» **What needs to be done**
Check every line of the entries that follow, and copy the ones containing "alloy".

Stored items
▬▬▬▬▬▬

First-principles data

Crystal  Symmetry  System  Method  Remark  Result  expt.
Ge3N4  P31c  Si substituting for Ge (site 2 of 2), 1 in 12  DFT-PBEsol  -  calculated widest DOS gap near the Fermi level EF 2.333 eV; calculated E_gap (HOMO-LUMO) 2.333 eV  -
SnPtS₄  P2/m, no. 10  neutral vacant S site (next to 1 Pt and 2 Sn), 24 atoms per supercell  PBE+D3(BJ)  -  calculated widest DOS gap near the Fermi level EF 0.845 eV; calculated E_gap (HOMO-LUMO) 0.845 eV  -
SnGeO₂  P4/nmm, no. 129  neutral vacant O site (next to 4 Sn), 32 atoms per supercell  HSE06@PBE  doubtful  calculated widest DOS gap near the Fermi level EF 0.596 eV  -
Hf₃SnS₈  P-3m1, no. 164  neutral vacant Hf site (site 1 of 2), 36 atoms per supercell  PBE+D3(BJ)  -  calculated widest DOS gap near the Fermi level EF 0.764 eV; calculated E_gap (HOMO-LUMO) 0.764 eV  -
HfSnS₃Se  P3m1, no. 156  neutral Se antisite on the Sn site, 24 atoms per supercell  PBE0@PBE  -  calculated widest DOS gap near the Fermi level EF 2.032 eV; calculated E_gap (HOMO-LUMO) 2.032 eV  -
Na3As-type lithium phosphide  -  substitutional S on the P site, 1 out of 6  DFT (r2SCAN)  doubtful: the moment doesn't fit the electron count, so bands are partly filled on this k-mesh  calculated widest DOS gap near the Fermi level EF 0.837 eV; calculated E_gap (HOMO-LUMO) 0.000 eV  -
arsenic triselenide  C2/m, no. 12  neutral vacant Se site (site 3 of 3), 30 atoms per supercell  LAK  -  calculated widest DOS gap near the Fermi level EF 0.668 eV; calculated E_gap (HOMO-LUMO) 0.668 eV  As2Se3 (P21/c): band gap 1.99 eV (an indirect gap, at 10 K, by electroabsorption, on a single crystal)
zinc-blende CdTe  F-43m  Hg substituting for Cd, 1 in 16  HSE06@PBE  -  calculated widest DOS gap near the Fermi level EF 1.223 eV; calculated E_gap (HOMO-LUMO) 1.223 eV  undoped CdTe (cubic, F-43m): band gap 1.45 eV
GaAl₆As₇  Cm, no. 8  neutral Ga antisite on the Al site (site 2 of 6), 42 atoms per supercell  HSE06@PBE  doubtful  calculated widest DOS gap near the Fermi level EF 1.899 eV  -
chalcopyrite ZnGeAs2  I-42d  under +3% of biaxial strain in the (001) plane  r²SCAN+rVV10  -  calculated widest DOS gap near the Fermi level EF 0.274 eV; calculated E_gap (HOMO-LUMO) 0.274 eV  unstrained ZnGeAs2 (chalcopyrite, I-42d): band gap 1.15 eV (300 K)
GeSi9  Cm  B substituting for Si (site 1 of 5), 1 in 27  GFN1-xTB (tight binding)  -  calculated widest DOS gap near the Fermi level EF 0.466 eV; calculated E_gap (HOMO-LUMO) 0.000 eV  -
Al₃GaO₆  Cm, no. 8  substitutional N on the O site (site 3 of 6), 1 out of 24  DFT-PBEsol  -  calculated widest DOS gap near the Fermi level EF 3.176 eV; calculated E_gap (HOMO-LUMO) 0.429 eV  Al3GaO6 (alloy, R-3c): band gap 7.88 eV (film, XPS energy-loss onset)
InAlN₂  P3m1, no. 156  -  DFT (LDA)  -  calculated widest DOS gap near the Fermi level EF 1.079 eV; calculated E_gap (HOMO-LUMO) 1.079 eV  Al0.5In0.5N (alloy, wurtzite, P63mc): optical gap 2.56 eV (film, sputtered on sapphire, degenerate n-type 10^20-10^21 cm-3, Burstein-Moss shifted)
In₃AlS₆  R3, no. 146  substitutional Hg on the In site (site 1 of 3), 1 out of 9  DFT (r2SCAN)  doubtful: the moment doesn't fit the electron count, so bands are partly filled on this k-mesh  calculated widest DOS gap near the Fermi level EF 1.272 eV; calculated E_gap (HOMO-LUMO) 0.000 eV  -
In₃GaSe₃S  P3m1, no. 156  -  PBE+D3(BJ)  -  calculated widest DOS gap near the Fermi level EF 0.361 eV; calculated E_gap (HOMO-LUMO) 0.361 eV  -
alumina  R3m, no. 160  with -2% equibiaxial strain applied parallel to (0001)  HSE06@PBE  -  calculated widest DOS gap near the Fermi level EF 6.127 eV; calculated E_gap (HOMO-LUMO) 6.127 eV  unstrained Al2O3 (phase not stated): band gap 8.8 eV (approximate)
ZnAl2Se2Te2  C2  -  PBE0  -  calculated widest DOS gap near the Fermi level EF 2.981 eV; calculated E_gap (HOMO-LUMO) 2.981 eV  -
lithium orthothioborate  Pnma, no. 62  substitutional Si on the B site, 1 out of 4  hybrid DFT (HSE06)  doubtful  calculated widest DOS gap near the Fermi level EF 1.999 eV  -
Rb3NbO8  I-42m  neutral Rb vacancy (8-fold site), 24-atom cell  DFT (LDA)  -  calculated widest DOS gap near the Fermi level EF 2.502 eV; calculated E_gap (HOMO-LUMO) 0.000 eV  -
Ta₂Br₅Cl₃  Cm, no. 8  neutral vacant Br site (site 2 of 3), 30 atoms per supercell  PBE+D3(BJ)  -  calculated widest DOS gap near the Fermi level EF 0.799 eV; calculated E_gap (HOMO-LUMO) 0.047 eV  -
GeSiO₄  Cc, no. 9  neutral vacant Ge site (site 1 of 2), 24 atoms per supercell  HSE06@PBE  -  calculated widest DOS gap near the Fermi level EF 2.501 eV; calculated E_gap (HOMO-LUMO) 1.243 eV; net spin magnetization integrated over the cell 3.999 μB; largest on-site spin moment 0.568 μB  -
zinc blende gallium arsenide  F-43m, no. 216  -  HSE06@PBE  -  calculated widest DOS gap near the Fermi level EF 0.755 eV; calculated E_gap (HOMO-LUMO) 0.755 eV  band gap 1.4 eV (zincblende)
SnSi₇C₈  Pm, no. 6  substitutional N on the C site (site 2 of 8), 6.25% N doping  DFT (r2SCAN)  -  calculated widest DOS gap near the Fermi level EF 1.817 eV; calculated E_gap (HOMO-LUMO) 0.000 eV  -
tungsten disulfide  -  neutral vacant W site in a sheet, 36 atoms per supercell  hybrid DFT (HSE06)  doubtful  calculated widest DOS gap near the Fermi level EF 0.796 eV  -
CuHgSBr  Pmma  Se substituting for Br (site 1 of 2), 12.5% Se  HSEsol  -  calculated widest DOS gap near the Fermi level EF 0.877 eV; calculated E_gap (HOMO-LUMO) 0.294 eV; net spin magnetization integrated over the cell 1 μB; largest on-site spin moment 0.226 μB  -
La₅YO₉  Cm, no. 8  neutral vacant La site (site 1 of 5), 45 atoms per supercell  PBE0  -  calculated widest DOS gap near the Fermi level EF 3.883 eV; calculated E_gap (HOMO-LUMO) 1.596 eV; net spin magnetization integrated over the cell 3 μB; largest on-site spin moment 0.697 μB  -
Li₄AgCl₅  I4/mmm, no. 139  -  hybrid DFT (HSE06)  -  calculated widest DOS gap near the Fermi level EF 3.316 eV; calculated E_gap (HOMO-LUMO) 3.316 eV  -
Pb₅SSe₂Te₂  Cm, no. 8  substitutional As on the Te site (site 1 of 2), 1 out of 6  DFT-PBEsol  -  calculated widest DOS gap near the Fermi level EF 0.229 eV; calculated E_gap (HOMO-LUMO) 0.000 eV  -
Mg₂SSe  P3m1, no. 156  substitutional Br on the Se site (site 1 of 2), 1 out of 8  DFT-PBE  -  calculated widest DOS gap near the Fermi level EF 2.494 eV; calculated E_gap (HOMO-LUMO) 0.000 eV  -
gallium selenide  -  neutral vacant Ga site in a sheet, 32 atoms per supercell  DFT (r2SCAN)  -  calculated widest DOS gap near the Fermi level EF 1.393 eV; calculated E_gap (HOMO-LUMO) 0.000 eV  -
ScGaN₂  R-3m, no. 166  -  hybrid DFT (HSE06)  -  calculated widest DOS gap near the Fermi level EF 2.714 eV; calculated E_gap (HOMO-LUMO) 2.714 eV  -
GeSiN₂O  Cc, no. 9  -  SCAN  -  calculated widest DOS gap near the Fermi level EF 4.223 eV; calculated E_gap (HOMO-LUMO) 4.223 eV  -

First-principles data

derived from diffusion Monte Carlo on cohesion (with LDA's fixed nodes) and from the RPA on formation and cohesion (on r2SCAN's orbitals) gives C3HBN [P-3m1] a shortfall of the RPA's cohesive energy of 0.43 eV per atom. derived from diffusion Monte Carlo on cohesion (with LDA's fixed nodes) and from the RPA on formation and cohesion (on r2SCAN's orbitals) predicts that calcite-type AlBO3 has a shortfall of the RPA's cohesive energy of 0.34 eV per atom. derived from diffusion Monte Carlo on cohesion (with LDA's fixed nodes) and from the RPA on formation and cohesion (on r2SCAN's orbitals) predicts that CaMgTe2 [R-3m] has a shortfall of the RPA's cohesive energy of 0.27 eV per atom. derived from diffusion Monte Carlo on cohesion (with LDA's fixed nodes) and from the RPA on formation and cohesion (on r2SCAN's orbitals) gives MgTe [F-43m] a shortfall of the RPA's cohesive energy of 0.20 eV per atom. derived from diffusion Monte Carlo on cohesion (with LDA's fixed nodes) and from the RPA on formation and cohesion (on r2SCAN's orbitals) predicts that rhombohedral AlF3 has a shortfall of the RPA's cohesive energy of 0.27 eV per atom. derived from diffusion Monte Carlo on cohesion (with LDA's fixed nodes) and from the RPA on formation and cohesion (on r2SCAN's orbitals) gives NaCl-type LiBr a shortfall of the RPA's cohesive energy of 0.25 eV per atom. derived from diffusion Monte Carlo on cohesion (with LDA's fixed nodes) and from the RPA on formation and cohesion (on r2SCAN's orbitals) predicts that AlSi2C2N [Cmc21] has a shortfall of the RPA's cohesive energy of 0.29 eV per atom. derived from diffusion Monte Carlo on cohesion (with LDA's fixed nodes) and from the RPA on formation and cohesion (on r2SCAN's orbitals) predicts that NaSbF6 [R-3] has a shortfall of the RPA's cohesive energy of 0.31 eV per atom. derived from diffusion Monte Carlo on cohesion (with LDA's fixed nodes) and from the RPA on formation and cohesion (on r2SCAN's orbitals) gives SrBC2 [P21/c] a shortfall of the RPA's cohesive energy of 0.33 eV per atom. derived from diffusion Monte Carlo on cohesion (with LDA's fixed nodes) and from the RPA on formation and cohesion (on r2SCAN's orbitals) gives BeSO4 [I-4] a shortfall of the RPA's cohesive energy of 0.29 eV per atom. derived from diffusion Monte Carlo on cohesion (with LDA's fixed nodes) and from the RPA on formation and cohesion (on r2SCAN's orbitals) gives SiO2 [I-42d] a shortfall of the RPA's cohesive energy of 0.34 eV per atom. derived from diffusion Monte Carlo on cohesion (with LDA's fixed nodes) and from the RPA on formation and cohesion (on r2SCAN's orbitals) gives anti-Ruddlesden–Popper Ba4As2O [I4/mmm] a shortfall of the RPA's cohesive energy of 0.16 eV per atom. derived from diffusion Monte Carlo on cohesion (with LDA's fixed nodes) and from the RPA on formation and cohesion (on r2SCAN's orbitals) predicts that alpha-Li2O has a shortfall of the RPA's cohesive energy of 0.21 eV per atom. derived from diffusion Monte Carlo on cohesion (with LDA's fixed nodes) and from the RPA on formation and cohesion (on r2SCAN's orbitals) gives P2O5 [Fdd2] a shortfall of the RPA's cohesive energy of 0.30 eV per atom. derived from diffusion Monte Carlo on cohesion (with LDA's fixed nodes) and from the RPA on formation and cohesion (on r2SCAN's orbitals) predicts that CaAl2SiC3 [Pnma] has a shortfall of the RPA's cohesive energy of 0.29 eV per atom. derived from diffusion Monte Carlo on cohesion (with LDA's fixed nodes) and from the RPA on formation and cohesion (on r2SCAN's orbitals) gives α-As2Te3 [C2/m] a shortfall of the RPA's cohesive energy of 0.13 eV per atom. derived from diffusion Monte Carlo on cohesion (with LDA's fixed nodes) and from the RPA on formation and cohesion (on r2SCAN's orbitals) predicts that B6S [R-3m] has a shortfall of the RPA's cohesive energy of 0.39 eV per atom. derived from diffusion Monte Carlo on cohesion (with LDA's fixed nodes) and from the RPA on formation and cohesion (on r2SCAN's orbitals) predicts that orthorhombic SiP [Cmc21] has a shortfall of the RPA's cohesive energy of 0.08 eV per atom. derived from diffusion Monte Carlo on cohesion (with LDA's fixed nodes) and from the RPA on formation and cohesion (on r2SCAN's orbitals) gives 3C-SiC a shortfall of the RPA's cohesive energy of 0.33 eV per atom. derived from diffusion Monte Carlo on cohesion (with LDA's fixed nodes) and from the RPA on formation and cohesion (on r2SCAN's orbitals) gives orthorhombic I [Cmce] a shortfall of the RPA's cohesive energy of 0.07 eV per atom. derived from diffusion Monte Carlo on cohesion (with LDA's fixed nodes) and from the RPA on formation and cohesion (on r2SCAN's orbitals) predicts that AlAsS3 [C2/m] has a shortfall of the RPA's cohesive energy of 0.10 eV per atom. derived from diffusion Monte Carlo on cohesion (with LDA's fixed nodes) and from the RPA on formation and cohesion (on r2SCAN's orbitals) gives wurtzite BeO [P63mc] a shortfall of the RPA's cohesive energy of 0.21 eV per atom. derived from diffusion Monte Carlo on cohesion (with LDA's fixed nodes) and from the RPA on formation and cohesion (on r2SCAN's orbitals) predicts that cristobalite-type BAsO4 has a shortfall of the RPA's cohesive energy of 0.32 eV per atom.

▬▬▬▬▬▬

» **Response to this exercise**
Al₃GaO₆  Cm, no. 8  substitutional N on the O site (site 3 of 6), 1 out of 24  DFT-PBEsol  -  calculated widest DOS gap near the Fermi level EF 3.176 eV; calculated E_gap (HOMO-LUMO) 0.429 eV  Al3GaO6 (alloy, R-3c): band gap 7.88 eV (film, XPS energy-loss onset)
InAlN₂  P3m1, no. 156  -  DFT (LDA)  -  calculated widest DOS gap near the Fermi level EF 1.079 eV; calculated E_gap (HOMO-LUMO) 1.079 eV  Al0.5In0.5N (alloy, wurtzite, P63mc): optical gap 2.56 eV (film, sputtered on sapphire, degenerate n-type 10^20-10^21 cm-3, Burstein-Moss shifted)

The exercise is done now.